Troubled waters, troubled projects

Bridges are icons of engineering, and with good reason. They’re an undeniable example of what engineering can do, allowing passage across rivers or voids that would otherwise be insurmountable barriers.

Their forms are mathematics made solid, their supports, curves and towers showing, often in a striped-down form, exactly how the forces that allow vehicles and people to cross them are distributed through their structures. And, often, they have stories: of challenges overcome; of ingenuity; and of triumph and sometimes tragedy.

There isn’t space for an exhaustive study of bridges and their place in civil engineering; such a thing could fill many volumes. This article will confine itself to some highlights and milestones in bridge technology.

Britain’s history with bridges goes back millennia.

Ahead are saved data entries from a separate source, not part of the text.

# Predictions of a model fitted to DFT (not simulated directly)

RaSrWO5 (Pnma); ML-r²SCAN; B0: 94 GPa
Mg₂BeS₃ (Imm2); ML-r²SCAN+rVV10; G: 28.0 GPa
amorphous BCaOxNy (B:Ca = 80:20, O:N = 76:24); ML-r²SCAN+rVV10 (remark: a learned potential made the glass); volumetric mass density: 2.33 g/cm3
ZnSiO₃(100) contacted by Ni₂Si(101); ML-r²SCAN+rVV10 with HSE06 band edges (remark: this method failed a lab check); electron Schottky barrier: 2.11 eV
LiLaBi (Pnma), (100) surface plane; ML-r²SCAN+rVV10; E_vac − EF: 2.57 eV
In₀.₂₅Ga₀.₇₅As₀.₆₈₇₅P₀.₃₁₂₅/Al₀.₅₆₂₅Ga₀.₄₃₇₅As interface grown on GaAs(001); ML-HSE06 with spin–orbit coupling (remark: this method failed a lab check); conduction band lineup (Al₀.₅₆₂₅Ga₀.₄₃₇₅As measured from In₀.₂₅Ga₀.₇₅As₀.₆₈₇₅P₀.₃₁₂₅): 0.40 eV
Y₄Si₃ (I-43d); ML-r²SCAN; plasma frequency: 0.62 eV
PtCr₈Zr₇ (Cmmm), zirconium vacancy hopping, path: the easiest; ML-r²SCAN on a learned potential's paths; diffusion barrier: 0.95 eV
Li₂BeGeS₄ (Pna2₁); ML-r²SCAN; ε∞ (r2SCAN): 4.55
K₄ZnAs₂ (R-3m); ML-r²SCAN and r²SCAN+rVV10; total (electronic + ionic) dielectric constant: 7.6
BaPtO₃ (barium platinate) (C2/m); ML-r²SCAN; electron effective mass m*: 2.10 mₑ
CdSnP₂(110) contacted by Ni₃Sn₄(001); ML-r²SCAN+rVV10 with HSE06 band edges (remark: this method failed a lab check); electron Schottky barrier: 0.40 eV
Lu₂Al₄Ga₃AgAu₂ (C222₁), (110) surface plane; ML-r²SCAN; E_vac − EF: 4.16 eV
GaN(11−20) (wurtzite type)–Zn(0001) interface; ML-r²SCAN+rVV10 (remark: this method failed a lab check); W_sep: 1.16 J/m²
TaN(11−20) (ε-TaN structure)–Pd(001) interface; ML-r²SCAN+rVV10 (remark: this method failed a lab check); W_sep: 2.69 J/m²
CdAlIO₆ (P-31c), (11-24) surface plane, from the bulk band edges; ML-r²SCAN; ionization energy: 8.16 eV
C₁₂H₁₂N₂O₂Ge (P-1); ML-HSE06; estimated band gap: 3.57 eV
Co₂BeB₂ (P4/mbm); ML-r²SCAN; formation energy from the elements: -0.22 eV atom⁻¹
BaGaTe₂O₇ (Ama2), barium vacancy, defect formation energy minimized over growth conditions; ML-r²SCAN with HSE06 band edges (remark: further charges may be stable); defect formation energy E^f for a mid-gap Fermi level: 2.85 eV
amorphous Ge₃₃Se₅₃Sn₁₄; ML-r²SCAN+rVV10 (remark: a learned potential made the glass); volumetric mass density: 4.98 g/cm3
Sb₂Te₃ (antimony tritelluride) (R-3m), oxygen-on-antimony substitution, defect formation energy minimized over growth conditions; ML-r²SCAN+rVV10 with HSE06 band edges (remark: further charges may be stable); defect formation energy E^f for a mid-gap Fermi level: 0.91 eV
Fe₅AlSi₂ (P4/mmm); ML-r²SCAN; plasma frequency: 3.75 eV
crystalline Zr3WN4 on amorphous HfO2; ML-r²SCAN (remark: a learned potential made the glass; this method failed a lab check); EWF: 3.95 eV
AgMg₂InTe₄ (Pmm2); ML-r²SCAN; ε∞ (r2SCAN): 6.69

Surrogate-model predictions for real and hypothetical materials (not calculations):

amorphous Ge53W21Ti26
functional: ML-DFT (r2SCAN)
remark: a learned potential made the glass; the modulus is about 15% above a fully relaxed glass's
Young's modulus: 119 GPa

Na₂LiBiF₆ (R3)
functional: ML-r²SCAN+rVV10
mean electron mass: 1.92 m_e

HfV6P8 (P-3m1)
functional: ML-hybrid DFT (HSE06)
predicted band gap: 0.00 eV

Fe (Fm3̄m), isolated As solute atom
functional: ML-DFT (r2SCAN)
heat of solution from its element: 0.10 eV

Estimates from a network trained on simulations for real and hypothetical materials (not first-principles results)

ML-r²SCAN gives the BiCsI₄O₁₂ (100) surface (P-1) an ionization energy of 6.71 eV.

ML-r²SCAN predicts that the (301) surface of BaSi2 (Pnma) has an ionization energy of 3.28 eV.

ML-r2SCAN+rVV10 predicts that a (11-20)-oriented surface of FrTaF₆ (francium tantalum fluoride) (R-3) has an ionization energy of 9.73 eV.

ML-r²SCAN gives a (102)-oriented surface of MgAl₂Te₄ (magnesium aluminum telluride) (I-4) an ionization energy of 5.66 eV.

ML-r2SCAN+rVV10 gives the InI₂Br (010) surface (Cmcm) an ionization energy of 6.69 eV.

ML-r²SCAN gives a (10-10)-oriented surface of LiNaTiF₆ (lithium sodium titanium fluoride) (P-31c) an ionization energy of 9.24 eV.

ML-r²SCAN predicts that a (011)-oriented surface of Fe₄Ti₃O₁₂ (iron titanium oxide) (Pnma) has an ionization energy of 6.48 eV.

ML-r²SCAN gives the ordered TlTe₀.₂₅Se₀.₇₅ (11-20) surface (R3m) an ionization energy of 4.70 eV.

ML-r2SCAN+rVV10 gives the (0001) surface of PbHf3O8 (R-3) an ionization energy of 7.23 eV.

ML-r²SCAN gives the (010) surface of ScInF4 (Cmcm) an ionization energy of 5.53 eV.

ML-r2SCAN+rVV10 predicts that the B₄GaN₅ (100) surface (Pna2₁) has an ionization energy of 6.20 eV.

ML-r2SCAN+rVV10 gives the AgSc₂O₆P (010) surface (P2₁) an ionization energy of 6.11 eV.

ML estimates for materials that may not exist:

* amorphous Sb25As32S38Se5: ML-r²SCAN+D3 (remark: a learned potential made the glass) estimated Eg (without band tails) 1.6 eV
* amorphous As29Se71: ML-r²SCAN+D3 (remark: a learned potential made the glass) estimated Eg (without band tails) 1.6 eV
* amorphous La57Al23Si20 oxide: ML-HSE06 (remark: a learned potential made the glass) estimated band gap including tail states 5.4 eV
* amorphous Ge27Si11Se34S28: ML-HSE06 (remark: a learned potential made the glass) estimated Eg (without band tails) 2.5 eV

Compound  Symmetry  System  Theory  Remark  Result
monoclinic Sc₂Ti₃N₆  No. 12  substitutional aluminum impurity at the scandium site (Al_Sc)  ML-r²SCAN with HSE06 band edges  further charges may be stable  (+1/0) level relative to the valence band maximum 0.01 eV
monoclinic CsNaYbAm₂O₅  No. 9  -  ML-DFT (r2SCAN)  -  formation enthalpy -2.72 eV per atom
NaZnSb3P  Pnma  temperature: 300  ML-DFT (r2SCAN)  -  mean κ_lat at room temperature with no phonon–isotope scattering (r2SCAN phonon BTE) 0.96 W/mK
Nb₃Si₂(110)/aluminum antimonide (111)B, fit 3  -  -  ML-r²SCAN+rVV10 with HSE06 band edges  this method failed a lab check  Schottky barrier height for electrons 1.05 eV
melt-quenched amorphous Hf₅₈In₁₂Sb₃₀ (at.%)  -  -  ML-r²SCAN with HSE06's shift  a learned potential made the glass; this method failed a lab check  predicted Tauc bandgap E_g 2.26 eV
NbIr3 on AlN(0001)  -  -  ML-DFT (r2SCAN)  -  areal energy density of the interface 2.56 J/m²
monoclinic Cu₂GeV₂O₈  No. 5  -  ML-r²SCAN+U  -  compression modulus 75 GPa
Y3HgN  Pm-3m  (110) surface  ML-r²SCAN+rVV10  -  surface formation energy 1.52 J/m²
trigonal Cs₂PtF₆  No. 164  -  ML-DFT (r2SCAN)  -  electronic dielectric constant 2.45
glassy Ge₄₂Si₂₅Te₂₁Se₁₂ (at.%)  -  -  ML-r²SCAN+rVV10  a learned potential made the glass  energy of formation 0.07 eV per atom
monoclinic SiMoS₄  No. 6  -  ML-hybrid DFT (HSE06)  -  predicted band gap E_g 1.65 eV
trigonal RaZn₃O₄  No. 152  -  ML-G0W0 with spin-orbit coupling  -  predicted band gap E_g 3.24 eV
cobalt(0001) coating on corundum-structured gallium oxide (011̄2)  -  -  ML-r²SCAN+rVV10 with HSE06 band edges  -  Schottky barrier height for electrons 1.41 eV
BaSrPt2Sn4  Amm2  neutral Ba vacancy, Ba-rich  ML-DFT (r2SCAN)  -  formation energy E_f 3.07 eV
film of lithium(100) on strontium orthotitanate (001)  -  -  ML-r²SCAN+rVV10  this method failed a lab check  work of interfacial separation 1.13 J/m²
tetragonal Ta₈Ga₈Co₇IrRh₈  No. 119  -  ML-DFT (r2SCAN)  -  ħω_p 1.68 eV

| Compound | Space group | Theory | Ideal PCE at 0.5 μm absorber thickness (direct transitions only) [%] |
|---|---|---|---|
| Pb2MnO2BrCl | Cm, #8 | ML-r2SCAN shifted to the HSE06 gap | 1.6 |
| BaGe(NbO4)2 | C2/m, #12 | ML-r2SCAN shifted to the HSE06 gap | 0.0 |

London, for example, owes its existence to the bridge technology available the Romans; the city grew up around the lowest bridging point of the River Thames when the Emperor Claudius’s invasion forces established their encampments in 44AD.

Onward through the centuries, the development of new materials and methods or working with them drove bridge design, with notable examples including the world’s first arch bridge made from cast iron, crossing the River Severn near Telford in Shropshire, which opened in 1781. Now an icon of the industrial revolution and a World Heritage Site, the Iron Bridge was designed by architect Thomas Farnolls Pritchard and includes design elements of stone and wooden bridges.